I have read the translations with great care. To offer young readers an anthology of Tagore’s writings
in English translation is indeed a laudable effort. In most regions of India, children do not study
Bengali, except in the homes of some Bengali families living outside their home state. A time has
come when we find children even in West Bengal studying in English—medium schools and for that
reason, many children in Bengal also need to read Tagore in English translation. With the publication
of this book, young boys and girls may now get a chance to acquaint themselves with Tagore’s
works, if their parents choose to take this matter seriously.
The minds of children are like fertile soil. Reading a fine literary anthology at this age can cultivate
their literary taste. I studied in Shantiniketan from 1936 to 1938, from the age of ten to twelve.
Tagore was not only alive, he was very active then. He was composing the dance dramas
`Chitrangada, ‘Tasher Desh’ (The Land of Cards) and “Shyama’. Now, reading the translation of
“Bolai”, I am reminded of a day in 1937 when Tagore took our Bengali class. That day, the poet
taught us the story ‘Bolai’ in the original Bengali. I had felt deeply touched by that story. We were
taught in our school at Shantiniketan that every animal, every cat, every bird, had a right to live. From
childhood, we were taught to care for nature, not to break a single leaf or flower from a tree. Today,
when the planet Earth is endangered, Tagore’s teachings are doubly relevant. Infancy and childhood
are indeed the ideal stages in life for a love of reading to be instilled in one’s heart, and to nurture a
taste for literature.
The selections in this volume are very good, and the translations extremely well done. “The Post
Office’ and “Kabuliwala” are excellent choices. One could of course think of minor alterations, and
of adding to or substituting some of the items included here. The story ‘Anadhikar Prabesh’
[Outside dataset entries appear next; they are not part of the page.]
Task: estimate the OFR2 result for α-NaSbS2.
Answer: ΔHf -0.73 eV/atom

Q: What does MS2 give for full-Heusler Ni2ZrSn?
A: The lattice parameter a is 6.266 Å.
In the lab, it shows a = 6.276 Å (diffraction).

Q: What does vdW-DF2 give for K2SO4 (Pnma)?
A: The bulk modulus B is 34 GPa.

Task: estimate the HSE06+D3 result for trigonal Ba3NiTa2O9 (P-3m1).
Answer: lattice parameter a 5.701 Å and cell length c 7.017 Å
Measurements on it find a = 5.755, c = 7.075 Å (diffraction).

Task: estimate the r2SCAN0 result for orthorhombic LuNiSi3 (Cmmm).
Answer: lattice parameter a 3.863 Å, unit-cell parameter b 20.669 Å and cell length c 3.872 Å

Q: What does MS2 give for chalcopyrite AgGaS2 (I-42d)?
A: The stiffness matrix element C33 is 77.1 GPa, the stiffness matrix element C44 is 17.0 GPa and the stiffness matrix element C66 is 32.0 GPa.
In experiments on it, the C33 is 75.8 GPa (tetragonal, single crystal, 298 K), the C44 is 24.1 GPa (chalcopyrite, Brillouin scattering) and the C66 is 30.8 GPa (chalcopyrite, Brillouin scattering).

Task: estimate the r2SCAN+rVV10 result for chalcopyrite AgGaSe2 (I-42d).
Answer: bulk modulus B 60 GPa
When it is measured, the bulk modulus is 65 GPa (chalcopyrite).

Task: estimate the r2SCAN+rVV10 result for rhombohedral Na3Li(SO4)2·6H2O (R3c).
Answer: stiffness matrix element C33 62.3 GPa, stiffness matrix element C44 15.3 GPa and stiffness matrix element C66 17.6 GPa

Q: What does RPA give for cubic NbC (r²SCAN-relaxed geometry)?
A: The ΔHf is -0.66 eV/atom.
In the lab, it shows a formation enthalpy of -138.9 kJ/mol (298 K).

Task: estimate the LC-ωPBE result for trigonal Pd3P2S8 (P-3m1) (cell and ions relaxed in r2SCAN+rVV10).
Answer: computed band-gap energy 7.60 eV
Measurements on it find an optical gap of 2.2 eV (trigonal, approximate).

Task: estimate the BLYP result for Pd2HfIn (Fm-3m).
Answer: ΔHf -0.61 eV/atom

Task: estimate the BEEF-vdW result for Cr2GeC MAX phase.
Answer: bulk modulus B 170 GPa
Experiment gives it a bulk modulus of 182 GPa (compression to 50 GPa).

Q: What does OFR2 give for trigonal FeBr2 (P-3m1)?
A: The mean atomic volume is 25.0 Å^3/atom.
As measured, it has a volume of 25.63 Å³/atom (293 K, diffraction).

Q: What does rVV10 give for chalcopyrite CdSnAs2?
A: The lattice parameter a is 6.245 Å and the cell length c is 12.255 Å.
Experimentally, it has a = 6.094, c = 11.918 Å (chalcopyrite, x-ray diffraction).

Q: What does r2SCAN+rVV10 give for monoclinic Cu6Sn5?
A: The lattice parameter a is 10.932 Å, the unit-cell parameter b is 7.240 Å, the cell length c is 9.783 Å and the unit-cell angle β is 98.59 °.
In experiments on it, a = 11.022, b = 7.282, c = 9.827 Å (on the paper's own axes).

Q: What does r2SCAN+D3 give for tetragonal CsAuBr3 perovskite?
A: The mean atomic volume is 33.7 Å^3/atom.

Task: estimate the B3LYP result for orthorhombic HgCl2 (Pnma) (remark: it relaxed far from the starting structure).
Answer: computed band-gap energy 4.73 eV
Experimentally, it has a band gap of 4.4 eV.

Task: estimate the QSGW with the vertex result for cubic CsCaCl3 (cell and ions relaxed in r2SCAN+rVV10).
Answer: computed band-gap energy 8.95 eV

Q: What does HSEsol give for LaV2Al20 (Fd-3m)?
A: The Debye temperature is 573 K.
When it is measured, the Debye temperature is 525 K (CeCr2Al20-type cubic, ceramic, calorimetric, heat capacity).

Task: estimate the r²SCAN result for skutterudite IrSb3.
Answer: ΔHf -0.40 eV/atom
In experiments on it, the formation enthalpy is -182 kJ/mol (powder, high-temperature direct synthesis calorimetry).

Q: What does HSE06, corrected for spin-orbit coupling give for tetragonal RbPb2Br5 (I4/mcm)?
A: The computed minimum direct band gap is 3.52 eV.
In the lab, it shows an optical gap of 3.36 eV (tetragonal (NH4)Pb2Br5 type, powder, 300 K, diffuse reflectance UV-Vis).

Task: estimate the GGA-PBEsol result for huntite-type GdFe3(BO3)4.
Answer: ΔHf -2.12 eV/atom

Task: estimate the r²SCAN result for strontianite (SrCO3) (Pnma).
Answer: bulk modulus B 65 GPa
Experiment gives SrCO3 (Pnma) a bulk modulus of 59 GPa (strontianite (aragonite type), single crystal, 298 K, adiabatic, aggregate from single-crystal stiffnesses, Brillouin spectroscopy).

Q: What does DD-RSH-CAM with spin-orbit coupling give for BaCuSeF (P4/nmm) (on the r2SCAN structure)?
A: The computed band-gap energy is 3.32 eV.
As measured, it has a band gap of 3.0 eV (P4/nmm, 298 K, bulk, undoped).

(Unlawful Entry’), for instance, would be highly appropriate for these times. The central message of
this story concerns a Brahmin widow who ignores the question of untouchability and caste purity, to
shelter a terrified pig inside a temple, because the animal is in mortal fear. The collection called
Shishu also contains several pieces by Tagore that would be suitable for young readers who are ten
to twelve years old. But those are matters of personal preference. The selections in the present
anthology are very well chosen. I am sure that they will touch the pulse of today’s children, and
enhance their reading habits. This collection is a good and positive effort. I am convinced that this
book will also contribute greatly to the process of developing the literary taste of young readers.
Back of the Book
Poet, novelist, painter, musician and Nobel Laureate, Rabindranath Tagore was one of modern
India’s greatest literary figures. This collection brings together some of his best works-poems, short
stories and plays-in one volume for today’s young readers.
Be it the wit, magic and lyricism of his poetry or the vividly etched social milieu of his
stories, or the sheer power and vibrancy of his plays, Tagore’s versatility and unceasing creativity
come alive in these writings. The title play, ‘The Land of Cards’, is a satire against the bondage of
orthodox rules, while in ‘The Post Office’, a child suffocated by his confined existence dreams of
freedom in the world outside. From a son’s cherished desire to protect his mother in the poem
‘Hero’ to a fruit-seller longing for his daughter far away in the story ‘Kabuliwala’, Tagore’s works
convey his humanism and deep understanding of human relationships.
Radha Chakravarty’s lucid translation captures the sheer genius of Tagore’s evocative
language, making his works accessible to contemporary readers.